Test out the effects of changing each hyper-parameter separately first to get a feel for what each one does, and then try combining them in different ways. Try to make your exploration systematic, rather than just trying random values, and be sure to take notes of your experiments for your writeup.

Try to improve the performance on the MNIST data set as much as you can before you move on to the more challenging problem below.

Classifying Images of Dogs and Cats

Next we will explore a dataset from a Kaggle competition called Dogs vs Cats. Here is a description of dataset (excerpted from Kaggle):

Web services are often protected with a challenge that's supposed to be easy for people to solve, but difficult for computers. Such a challenge is often called a CAPTCHA (Completely Automated Public Turing test to tell Computers and Humans Apart) or HIP (Human Interactive Proof). HIPs are used for many purposes, such as to reduce email and blog spam and prevent brute-force attacks on web site passwords.

Asirra (Animal Species Image Recognition for Restricting Access) is a HIP that works by asking users to identify photographs of cats and dogs. This task is difficult for computers, but studies have shown that people can accomplish it quickly and accurately.

Asirra is unique because of its partnership with Petfinder.com, the world's largest site devoted to finding homes for homeless pets. They've provided Microsoft Research with over three million images of cats and dogs, manually classified by people at thousands of animal shelters across the United States.

The competition website notes that machine classifiers can now score above 80 percent accuracy on this task, so it is no longer considered a safe form of CAPTCHA. You will explore how well you can do using a convolutional deep neural network to solve this task.

Open up the file dogscats_net.py and read through the code that has been provided.

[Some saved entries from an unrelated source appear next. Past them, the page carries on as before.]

C 7.544 -10.217 3.998
C 5.775 -8.427 3.982
C 9.322 -8.437 4.005
C 3.99 -6.664 4.004
C 7.547 -6.651 3.991
C 5.754 -4.864 3.975
C 3.981 -3.122 3.99
C 2.157 -4.894 4.053
C 6.699 -9.329 4.848
C 4.883 -7.518 4.858
C 8.445 -7.546 4.886
C 3.093 -5.782 4.906
C 6.648 -5.758 4.87
C 10.227 -5.796 4.868
C 1.316 -3.995 4.899
C 4.875 -3.991 4.882
C 8.412 -3.991 4.86
C 3.107 -2.21 4.882
C 6.659 -2.216 4.889
C 4.882 -0.432 4.891
C 5.854 -10.204 5.721
C 4.047 -8.399 5.738
C 7.588 -12.001 5.76
C 9.342 -10.219 5.773
C 7.569 -8.43 5.769
C 11.11 -8.438 5.778
C 2.218 -6.677 5.793
C 9.322 -6.665 5.777
C 5.775 -6.642 5.767
C 3.99 -4.884 5.78
C 7.526 -4.885 5.767
C 5.763 -3.102 5.776
C 5.179 -9.112 6.45
C 10.007 -4.207 6.514
C 6.759 -11.11 6.608
C 8.474 -9.318 6.658
C 3.117 -7.559 6.686
C 6.699 -7.508 6.669
C 10.227 -7.542 6.669
C 1.339 -5.777 6.67
C 4.882 -5.768 6.667
C 8.391 -5.804 6.669
C 12.013 -5.745 6.688
C 3.11 -3.99 6.667
C 6.649 -3.993 6.667
C 4.88 -2.208 6.667
C 8.422 -2.226 6.685
C 6.659 -0.43 6.675
Mo 3.901 -10.056 7.399
C 5.947 -12.001 7.493
C 7.608 -10.202 7.541
C 5.854 -8.381 7.543
C 9.244 -4.947 7.548
C 7.556 -13.78 7.565
C 9.345 -12.002 7.558
C 11.113 -10.219 7.559
C 2.153 -8.407 7.604
C 9.342 -8.433 7.558
C 12.882 -8.436 7.561
C 3.997 -6.663 7.563
C 7.544 -6.658 7.557
C 11.1 -6.65 7.581
C 5.763 -4.882 7.56
C 7.531 -3.107 7.566
C 5.389 -10.965 8.307
C 8.468 -11.104 8.444
C 6.76 -9.269 8.45
C 10.229 -9.327 8.449
C 4.885 -7.554 8.445
C 11.995 -7.542 8.45
C 8.435 -7.559 8.454
C 10.113 -5.859 8.483
C 3.109 -5.772 8.451
C 6.65 -5.775 8.451
C 4.88 -3.991 8.45
C 8.409 -3.998 8.458
C 6.649 -2.207 8.452
C 9.331 -13.772 9.343
C 7.578 -11.997 9.337
C 11.113 -12.002 9.341
C 5.948 -10.153 9.342
C 9.345 -10.218 9.341
C 12.883 -10.22 9.341
C 7.588 -8.42 9.341
C 11.109 -8.44 9.343
C 5.764 -6.666 9.344
C 7.526 -4.889 9.348
C 3.968 -8.416 9.378
C 9.276 -6.713 9.354
C 10.229 -11.112 10.231
C 8.458 -9.33 10.236
C 12.001 -9.327 10.227
C 6.661 -7.557 10.232
C 10.212 -7.566 10.241
C 4.881 -5.774 10.233
C 8.409 -5.788 10.248
C 6.65 -3.992 10.235
C 11.105 -13.782 11.122
C 9.331 -12.003 11.112
C 12.884 -12.004 11.125
C 7.557 -10.225 11.12
C 11.117 -10.223 11.122
C 5.765 -8.45 11.118
C 9.338 -8.453 11.136
C 7.534 -6.673 11.133
C 12.004 -11.105 12.013
C 10.237 -9.346 12.017
C 8.441 -7.563 12.022
C 6.661 -5.773 12.016
C 12.885 -13.777 12.91
C 11.088 -12.037 12.876
C 9.272 -10.264 12.866
C 7.542 -8.448 12.907

A periodic cell (C128Mo, charge -2), relaxed in HSE06:
129
Lattice="7.1195 -7.1195 0 7.1195 0 7.1195 0 -7.1195 7.1195" pbc="T T T"
C 1.338 -0.45 1.347
C 6.68 -5.781 1.357
C 4.907 -4.002 1.364
C 3.126 -2.222 1.361
C 7.552 -8.444 2.242
C 5.762 -6.672 2.226
C 3.989 -4.893 2.244
C 2.221 -3.078 2.285
C 6.666 -7.58 3.097
C 4.84 -5.788 3.104
C 8.473 -5.783 3.122
C 3.113 -3.996 3.147
C 6.659 -3.995 3.108
C 1.338 -2.216 3.134
C 4.903 -2.231 3.128
C 3.145 -0.466 3.093
C 7.563 -10.22 4.032
C 5.773 -8.455 4.02
C 9.351 -8.481 3.981
C 3.977 -6.687 4.024
C 7.537 -6.718 3.967
C 5.717 -4.959 3.966
C 2.221 -4.89 4.034
C 4.008 -3.119 4.03
C 10.445 -5.9 4.747
C 8.478 -7.609 4.823
C 6.508 -5.974 4.765
C 6.679 -9.328 4.917
C 4.86 -7.596 4.922
C 3.105 -5.787 4.92
C 1.334 -3.996 4.919
C 4.876 -4.019 4.934
C 3.117 -2.224 4.905
C 6.656 -2.186 4.892
C 4.929 -0.458 4.891
C 9.162 -4.374 5.186
Mo 7.383 -4.429 5.388
C 9.495 -6.762 5.532
C 7.568 -12.01 5.807
C 5.796 -10.225 5.806
C 9.342 -10.224 5.803
C 3.997 -8.467 5.802
C 7.584 -8.429 5.79
C 11.113 -8.432 5.795
C 2.22 -6.68 5.806
C 5.747 -6.709 5.78
C 8.805 -5.604 5.835
C 3.993 -4.896 5.812
C 5.698 -3.046 5.865
C 10.227 -7.53 6.643
C 6.684 -11.116 6.696
C 4.912 -9.335 6.701
C 8.455 -9.324 6.686
C 3.112 -7.572 6.692
C 6.695 -7.523 6.681
C 1.336 -5.784 6.696
C 4.89 -5.778 6.692
C 12.048 -5.789 6.694
C 3.105 -3.996 6.697
C 4.843 -2.172 6.698
C 8.45 -2.247 6.695
C 6.681 -0.447 6.695
C 10.321 -3.993 6.794
C 6.485 -3.835 6.905
C 8.252 -5.484 7.038
C 7.565 -13.793 7.585
C 5.799 -12.011 7.589
C 9.341 -12.009 7.584
C 4.049 -10.226 7.627
C 7.571 -10.222 7.58
C 11.094 -10.211 7.593
C 2.221 -8.463 7.58
C 5.808 -8.436 7.57
C 9.328 -8.411 7.561
C 12.881 -8.426 7.59
C 4.003 -6.674 7.576
C 7.538 -6.613 7.634
C 11.099 -6.643 7.564
C 5.729 -4.86 7.632
C 9.328 -4.794 7.741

I have created a directory containing nearly 25,000 images here:

    /home/mitchell/public/cs63/dogs-vs-cats/

Do not copy these images to your own directory! You can load the images from this directory. But, if you ever do want to store a large dataset, you should save it to /scratch/yourusername/. Files stored here will not count against your quota.

The images have been re-sized and padded so that they all have a uniform shape of (128, 128, 3). I have provided a read_data function that will read in a specified number of these images, and return a list of input vectors and a list of target vectors that you can use to build your training and testing datasets.

It is your job to come up with a network that does as good a job as you can on this dataset. In addition to the hyperparameters you experimented with for the MNIST data set, you may also want to consider using data augmentation (see here for a simple intro on doing this in tensorflow, though keep in mind you'll need to adapt it for your data and network), or maybe even transfer learning (again the tensorflow docs have a guide, though as always it's up to you to adapt those examples to your own data; even though the example uses a similar dataset to ours, you do not want to copy the code that downloads their (un-pre processed) version of the dataset into your home directory)

Writeup

In the file writeup.tex, you should describe the neural network you built and the experiments you ran. As you work, you should keep track of what network architectures and parameters you have tried and how well they classified the images.

You can edit the writeup.tex file with any text editor. To compile your latex document into a pdf, run the following command:

pdflatex writeup.tex

You can then open the pdf from the command line with the command evince. See last week's lab for more resources on LaTeX, or just google "latex [topic]" to find lots of tutorials. Feel free to use services like sharelatex to edit your latex file.

Submitting

You should use git to add, commit, and push any files that you modify.